Resources for Writers
How Booksellers Choose Books
I am the manager of Dubray Books on Grafton Street, which is part of the Dubray chain. This is a family owned book chain that started as a single shop in Bray and started expanding in 1990 and now has 9 branches nationwide.
I’m often asked what the key elements are that influence buying decisions at bookshop level.
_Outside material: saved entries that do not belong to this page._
Within PBEsol, O3-VNaS₂ (remark: not the ground state) is found to have a min. optical phonon freq. at Γ (imag. as negative) of 147.8 cm-1.
Within PET-MAD-S 1.6 (machine-learned potential), AgRu₂Nb [Fm3̄m, No. 225] is found to have a min. optical phonon freq. at Γ (imag. as negative) of 134.7 cm-1.
Within r2SCAN, FeRuTe₂Se₂ [P2/m, No. 10] (biaxial ε∥ = +1%, (100) plane) (remark: doubtful) is found to have a min. optical phonon freq. at Γ (imag. as negative) of 113.7 cm-1.
Within PET-OMat-S+D3(BJ) (machine-learned potential), InBi₈LiTe₁₄ [P2/m, No. 10] is found to have a min. optical phonon freq. at Γ (imag. as negative) of 20.06 cm-1.
wurtzite GaSb [P63mc] was studied in PET-OMat-S+D3(BJ) (machine-learned potential), where its min. optical phonon freq. at Γ (imag. as negative) equals 36.95 cm-1.
cubic HfSrO₃ was studied in PBEsol (remark: doubtful), where its min. optical phonon freq. at Γ (imag. as negative) equals -51.27 cm-1.
Within PET-OMAD-S (machine-learned potential), SrGaSnH [P3m1] is found to have a min. optical phonon freq. at Γ (imag. as negative) of 106.8 cm-1.
Cu₂Pt₇Co₃Fe₂ [P4mm, No. 99] was studied in SevenNet-0 (machine-learned potential), where its min. optical phonon freq. at Γ (imag. as negative) equals 23.83 cm-1.
Within PET-OMat-S (machine-learned potential), a sheet of In2TeSe (+1% biaxial strain in its plane) is found to have a min. optical phonon freq. at Γ (imag. as negative) of 33.69 cm-1.
InBSb₂ [P4̄m2, No. 115] (biaxial ε∥ = -2%, (001) plane) was studied in PET-OMAD-S (machine-learned potential), where its min. optical phonon freq. at Γ (imag. as negative) equals 75.94 cm-1.
Within MACE-MPA-0+D3(BJ) (machine-learned potential), Ti₃GeO₈ [Cmmm, No. 65] is found to have a min. optical phonon freq. at Γ (imag. as negative) of 83.75 cm-1.
Within SevenNet-l3i5 (machine-learned potential), K₂Ge₂CS [P3m1, No. 156] is found to have a min. optical phonon freq. at Γ (imag. as negative) of 48.78 cm-1.
AlLiH₄ [I4₁/a, No. 88] was studied in PBE+D3(BJ), where its min. optical phonon freq. at Γ (imag. as negative) equals 146.1 cm-1.
AgZr₂ [I4/mmm, No. 139] was studied in PET-MAD-S 1.6 (machine-learned potential), where its min. optical phonon freq. at Γ (imag. as negative) equals 120.1 cm-1.
Within PET-MAD-S 1.6 (machine-learned potential), Cd3P2 [P-3m1] is found to have a min. optical phonon freq. at Γ (imag. as negative) of 59.46 cm-1.
Within SevenNet-0 (machine-learned potential), Zn₂GeSiN₄ [Pc, No. 7] is found to have a min. optical phonon freq. at Γ (imag. as negative) of 129.3 cm-1.
Within PBEsol, ZnMgO₂ [P4mm, No. 99] (+1.5% uniaxial deformation along [001], cell otherwise fixed) is found to have a min. optical phonon freq. at Γ (imag. as negative) of 97.91 cm-1, a mean electronic dielectric constant ε∞ of 4.249, a directionally averaged long-wavelength refractive index of 2.061 and a linear birefringence (e-ray index minus o-ray index) of -0.025.
Within RPBE, In₂AsSb [P4̄m2, No. 115] (P = 1.5 GPa) is found to have a min. optical phonon freq. at Γ (imag. as negative) of 42.04 cm-1.
Hg₅SeTe₄ [I4̄, No. 82] was studied in PET-OMat-S+D3(BJ) (machine-learned potential), where its min. optical phonon freq. at Γ (imag. as negative) equals 22.18 cm-1.
Within AM05, cubic WO₃ (biaxial ε∥ = +0.5%, (001) plane) is found to have a min. optical phonon freq. at Γ (imag. as negative) of -303.2 cm-1.
Within r2SCAN, CSi₇ [Pmm2, No. 25] is found to have a min. optical phonon freq. at Γ (imag. as negative) of 114.2 cm-1.
Within PBE+D3(BJ), InS [C2/m] (+3% biaxial strain in the (010) plane) is found to have a min. optical phonon freq. at Γ (imag. as negative) of 57.93 cm-1.
Within MACE-MPA-0 (machine-learned potential), TiSiO4 [I-4] is found to have a min. optical phonon freq. at Γ (imag. as negative) of 76.98 cm-1.
A nanosheet of CdSnSSe was studied in PBEsol, where its min. optical phonon freq. at Γ (imag. as negative) equals 60.55 cm-1.
fluorite-type LaH2 [Fm-3m] was studied in optB88-vdW, where its min. optical phonon freq. at Γ (imag. as negative) equals 790.8 cm-1.
VMnCa₂O₆ [P4/mmm, No. 123] was studied in SevenNet-0 (machine-learned potential), where its min. optical phonon freq. at Γ (imag. as negative) equals -124.9 cm-1.
HgZnSeTe [Pmm2, No. 25] (biaxial ε∥ = +1%, (100) plane) was studied in SevenNet-0 (machine-learned potential), where its min. optical phonon freq. at Γ (imag. as negative) equals 33.85 cm-1.
anatase HfO2 [I41/amd] was studied in PBEsol, where its min. optical phonon freq. at Γ (imag. as negative) equals 117.5 cm-1.
Within r2SCAN, ScAlN2 [R-3m] is found to have a min. optical phonon freq. at Γ (imag. as negative) of 171.5 cm-1.
marcasite-type RuAs2 [Pnnm] (+2.4% biaxial strain in the (001) plane) was studied in PBE, where its min. optical phonon freq. at Γ (imag. as negative) equals 119.0 cm-1.
Within PBE, TiSi [Cmmm, No. 65] (+1.6% biaxial strain parallel to (010), zero out-of-plane strain) is found to have a min. optical phonon freq. at Γ (imag. as negative) of 127.2 cm-1.
Rb₂Mg₂SbBi [P4mm, No. 99] (ε_[001] = +1%, uniaxial) was studied in PET-MAD-S 1.6 (machine-learned potential), where its min. optical phonon freq. at Γ (imag. as negative) equals 59.56 cm-1.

TiAu2 [I4/mmm], (101) surface, 12.7 Å film | PET-OMat-S (machine-learned potential) | specific surface energy: 1.7 J m⁻²
NiIr2O6 [P4_2/mnm, No. 136], (001) slab, t_film = 4.6 Å | DFT (LDA) (remark: doubtful: it includes the strain energy of another functional's geometry) | specific surface energy: 3.4 J m⁻²
Hf6FeNi [I4/mmm], (100) surface, 6.7 Å film | DFT-r2SCAN | specific surface energy: 1.8 J m⁻²
Au3Cu2 [C2/m], (001) surface, 13.4 Å film | HSE03+SOC (remark: doubtful: it includes the strain energy of another functional's geometry) | specific surface energy: 1.1 J m⁻²; vs experimental value: Cu0.4Au0.6 (alloy): mean surface energy 0.91 J/m² (1123 K)
orthorhombic perovskite yttrium indium oxide, (100) slab, t_film = 5.8 Å | r²SCAN+rVV10 | specific surface energy: 1.6 J m⁻²
Ga3Ba2Si [P-6m2, No. 187], (11-20) slab, t_film = 4.3 Å | DFT-r2SCAN | specific surface energy: 0.7 J m⁻²
Ga4Ca3Si2 [C2/m, No. 12], (110) slab, t_film = 7.8 Å | DFT-r2SCAN | specific surface energy: 1.1 J m⁻²
ReNaF6 [Fm-3m, No. 225], (110) slab, t_film = 8.9 Å | DFT-r2SCAN | specific surface energy: 0.1 J m⁻²
α-AlLiSi2O6, (001) slab, t_film = 4.9 Å | HISS (remark: doubtful: it includes the strain energy of another functional's geometry) | specific surface energy: 1.6 J m⁻²
MgCd2STe2 [P3m1], (11-20) surface, 4.4 Å film | SG4 (remark: doubtful: it includes the strain energy of another functional's geometry) | specific surface energy: 0.2 J m⁻²
Ni3Y2 [Cmce, No. 64], (110) slab, t_film = 6.6 Å | DFT-r2SCAN | specific surface energy: 1.6 J m⁻²
Se [Pm-3m], (111) surface, 12.9 Å film | DFT-r2SCAN | specific surface energy: 0.3 J m⁻²; vs experimental value: Se (P3121): mean surface energy 0.291 J/m² (sessile drop)
Ba2O [P4/nmm, No. 129], (100) slab, t_film = 7.6 Å | MS-PBEl (remark: doubtful: it includes the strain energy of another functional's geometry) | specific surface energy: 0.2 J m⁻²
CdS [R3m], (11-20) surface, 8.2 Å film | DFT-r2SCAN | specific surface energy: 0.4 J m⁻²
Ga2AgLa2 [P4/mbm, No. 127], (100) slab, t_film = 7.1 Å | PET-OMAD-S (machine-learned potential) | specific surface energy: 1.0 J m⁻²
WVNb2C3 [R3m, No. 160], (11-20) slab, t_film = 4.6 Å | DFT-r2SCAN | specific surface energy: 3.0 J m⁻²
Al2Co3W [P4/mmm, No. 123], (110) slab, t_film = 5.8 Å | EAM (force field) | specific surface energy: 1.8 J m⁻²
Zn2SrF6 [C2/m, No. 12], (010) slab, t_film = 4.0 Å | DFT-HSE06 | specific surface energy: 0.4 J m⁻²
Cr2MoNbC2 [P4mm, No. 99], (110) slab, t_film = 4.3 Å | DFT-r2SCAN | specific surface energy: 2.0 J m⁻²
NiLaO3 [C2/c, No. 15], (010) slab, t_film = 5.4 Å | DFT-r2SCAN (remark: doubtful) | specific surface energy: 1.2 J m⁻²
ZnSc2 [I4/mmm, No. 139], (100) slab, t_film = 8.1 Å | DFT-HSE06 (remark: doubtful: it includes the strain energy of another functional's geometry) | specific surface energy: 1.4 J m⁻²
Mg2RhSi [P63/mmc], (10-10) surface, 3.6 Å film | DFT (LDA) (remark: doubtful: it includes the strain energy of another functional's geometry) | specific surface energy: 1.6 J m⁻²
Tl2Na3Br5 [C2/m, No. 12], (100) slab, t_film = 12.6 Å | mBEEF (remark: doubtful: it includes the strain energy of another functional's geometry) | specific surface energy: 0.2 J m⁻²
PdHfSi2 [Pmc2_1, No. 26], (010) slab, t_film = 7.0 Å | DFT-HSE06 (remark: doubtful: it includes the strain energy of another functional's geometry) | specific surface energy: 2.6 J m⁻²
Ni4CoFe5 [P4/m, No. 83], (110) slab, t_film = 7.9 Å | HISS (remark: doubtful: it includes the strain energy of another functional's geometry) | specific surface energy: 1.9 J m⁻²
VZnInF6 [P312, No. 149], (11-20) slab, t_film = 8.0 Å | DFT-PBEsol | specific surface energy: 0.4 J m⁻²
CoRuY2 [Fm-3m, No. 225], (110) slab, t_film = 14.1 Å | DFT (LDA) (remark: doubtful: it includes the strain energy of another functional's geometry) | specific surface energy: 1.7 J m⁻²
Ni3Fe4 [R3m, No. 160], (11-20) slab, t_film = 6.2 Å | EAM (force field) | specific surface energy: 1.8 J m⁻²
Cu8In [I4/mmm], (110) surface, 11.0 Å film | HISS (remark: doubtful: it includes the strain energy of another functional's geometry) | specific surface energy: 1.5 J m⁻²
Sn2Al3CoY3 [P-62m, No. 189], (10-10) slab, t_film = 18.6 Å | DFT-HSE06 (remark: doubtful: it includes the strain energy of another functional's geometry) | specific surface energy: 1.1 J m⁻²
NbTl2CsTe4 [I-42m, No. 121], (100) slab, t_film = 20.5 Å | SCAN+rVV10 (remark: doubtful: it includes the strain energy of another functional's geometry) | specific surface energy: 0.2 J m⁻²
Hf4SnGe [P4/mcc], (101) surface, 6.3 Å film | DFT (LDA) (remark: doubtful: it includes the strain energy of another functional's geometry) | specific surface energy: 2.1 J m⁻²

HSE06 hybrid DFT predicts that ordered YP<sub>0.8</sub>Sb<sub>0.2</sub> (space group R-3m) has a mean density of states in a window of roughly ±0.4 eV centred on E<sub>F</sub> of 0.118 states/eV per atom. DFT (PBEsol) predicts that the (001) surface of NbMo2 (space group I4/mmm) (19.1 Å film) has an E<sub>surf</sub> of 3.99 J m-2. r²SCAN+rVV10 gives the (001) surface of ScAlGe (space group I4/mmm) (13.7 Å film) an E<sub>vac</sub> − E<sub>F</sub> of 3.49 eV. r2SCAN meta-GGA gives La2Mn2Rh3B4 (space group Fmmm) a mean density of states in a window of roughly ±0.4 eV centred on E<sub>F</sub> of 0.298 states/eV per atom, a degree of spin polarisation around E<sub>F</sub> of -31.57 %, a maximum atom-resolved spin moment of 2.012 μ_B and an energy of mixing ΔE<sub>mix</sub> (reference states: La<sub>2</sub>Mn<sub>5</sub>B<sub>4</sub> and La<sub>2</sub>Rh<sub>5</sub>B<sub>4</sub>, both in space group Fmmm) of -31.6 meV per atom. r2SCAN meta-GGA gives a Sb<sub>Si</sub> center in HfWSi (space group Pnma) (sublattice concentration 1/8) a lattice parameter along the a axis of 6.946 Å, a cell parameter along the b axis of 3.540 Å, a lattice parameter c of 8.205 Å, an avg. dopant–NN distance (9 neighbors) of 2.789 Å and a relative change in mean atomic volume of 2.380 %. mBEEF predicts that Mo2OsTe4 (space group P-1) has a m<sub>h</sub>* (harmonic average over directions) of 0.502 m₀. DFT (PBEsol) predicts that Mg<sub>2</sub>BiSbN<sub>4</sub> (space group Pmn2<sub>1</sub>) has a cell volume per atom of 15.1 A^3/atom. SCAN+rVV10 predicts that WAgCu (space group I4mm) has a calculated energy gap of 0.00 eV. BEEF-vdW predicts that the (001) surface of Zr2BN (space group Cmcm) (6.4 Å film) has a mean density of states in a window of roughly ±0.2 eV centred on E<sub>F</sub> of 0.506 states/eV per atom. DFT (PBEsol) gives the (100) surface of La3RhAu (space group Cmcm) (8.2 Å film) a mean density of states in a window of roughly ±0.2 eV centred on E<sub>F</sub> of 1.130 states/eV per atom. DFT (PBEsol) gives Zr<sub>4</sub>C<sub>2</sub>SbAs (space group P-6m2) a mean density of states in a window of roughly ±0.4 eV centred on E<sub>F</sub> of 0.451 states/eV per atom. DFT-LDA predicts that a (10-11) slab of V<sub>3</sub>Ru<sub>2</sub>Ga<sub>2</sub> (space group R-3m) (10.7 Å slab) has an E<sub>vac</sub> − E<sub>F</sub> of 4.83 eV. N12 gives a (010) slab of OI-hafnium(IV) oxide (15.0 Å slab) an ionization energy of 7.02 eV. DFT (PBEsol) predicts that a (100) slab of V<sub>3</sub>Ru<sub>5</sub> (space group Pbam) (13.0 Å slab) has an E<sub>vac</sub> − E<sub>F</sub> of 4.27 eV. MS-B86bl gives Ga substituting for Sn in Li2Sn2Se3 (space group P-1) (1 in 10) (remark: doubtful: it includes the strain energy of another functional's geometry) a substitution energy E<sub>sub</sub> of 0.69 eV. DFT (PBEsol) predicts that Ba<sub>4</sub>HfRu<sub>3</sub>O<sub>12</sub> (space group R-3m) has a cell volume per atom of 13.6 A^3/atom. HSE06 hybrid DFT gives an As<sub>C</sub> center in mercuric cyanamide (HgCN<sub>2</sub>) (space group P2<sub>1</sub>/c) (sublattice concentration 1/8) (remark: doubtful: it includes the strain energy of another functional's geometry) a substitution energy E<sub>sub</sub> of 3.19 eV. N12 predicts that a H<sub>i</sub><sup>0</sup> center in Ca<sub>3</sub>Mg<sub>2</sub>Ga<sub>4</sub> (space group C2/m) (27-atom simulation cell, with respect to the elemental phases) (remark: doubtful: it includes the strain energy of another functional's geometry) has a formation energy of -0.09 eV. r²SCAN+SOC predicts that a Sc<sub>Rh</sub><sup>0</sup> center in Sc<sub>2</sub>Rh<sub>6</sub>B (space group Fm-3m) (36-site supercell) has a mean density of states in a window of roughly ±0.4 eV centred on E<sub>F</sub> of 0.666 states/eV per atom. mBEEF gives Hg substituting for Ga in Sc3NiGa2Al3 (space group P31m) (1 in 6) a mean density of states in a window of roughly ±0.4 eV centred on E<sub>F</sub> of 0.333 states/eV per atom. r²SCAN+D3(BJ)+SOC gives RbHg<sub>2</sub>InTe<sub>4</sub> (space group I222) a formation energy from the elements of -0.52 eV atom⁻¹. r2SCAN meta-GGA predicts that a Mn<sub>Co</sub> center in ZrRuCoGa (space group F-43m) (25% Mn-doped) has a mean density of states in a window of roughly ±0.4 eV centred on E<sub>F</sub> of 0.323 states/eV per atom, a degree of spin polarisation around E<sub>F</sub> of 47.94 %, a net spin magnetic moment per cell of 4.079 μ_B and a maximum atom-resolved spin moment of 3.479 μ_B. r2SCAN meta-GGA gives Rb<sub>2</sub>PdF<sub>3</sub>Cl (space group Amm2) a formation energy from the elements of -2.20 eV atom⁻¹. vdW-DF3-opt2 predicts that an isolated sheet of La<sub>2</sub>SnI<sub>2</sub> (space group P-3m1) (thickness of 3 layers) has an ionization energy of 4.67 eV.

Essentially that is the process that determines the fate of your book once it leaves the safe haven of the publishing house and is launched out into the big bad world!
Here I’m going to discuss the business of selecting books for my shop, from my perspective, so that you can understand why a particular book ends up on a particular shelf in a particular quantity in my shop.
I have been buying books now for about 12 or 13 years – my challenge as a buyer is to buy the right books, in the right quantities at the right time.
There are two key points during in my day when I buy – firstly during subbing or buying sessions with publishers’ representatives during which I purchase new forthcoming titles and secondly, when doing daily re-orders based on shop sales, when replenish the existing stock that has sold through to the customer.
Buying or subbing sessions are essentially pre-arranged meetings between
a publisher’s representative and a book buyer during which the purchasing of NEW titles occurs.
Books are published on a monthly basis and we buy new titles approximately 3-4 months in advance of publication.
Each meeting takes about one hour; during which the rep has an opportunity to show the buyer an Advance Information sheet (AI) relating to each new title that will be published.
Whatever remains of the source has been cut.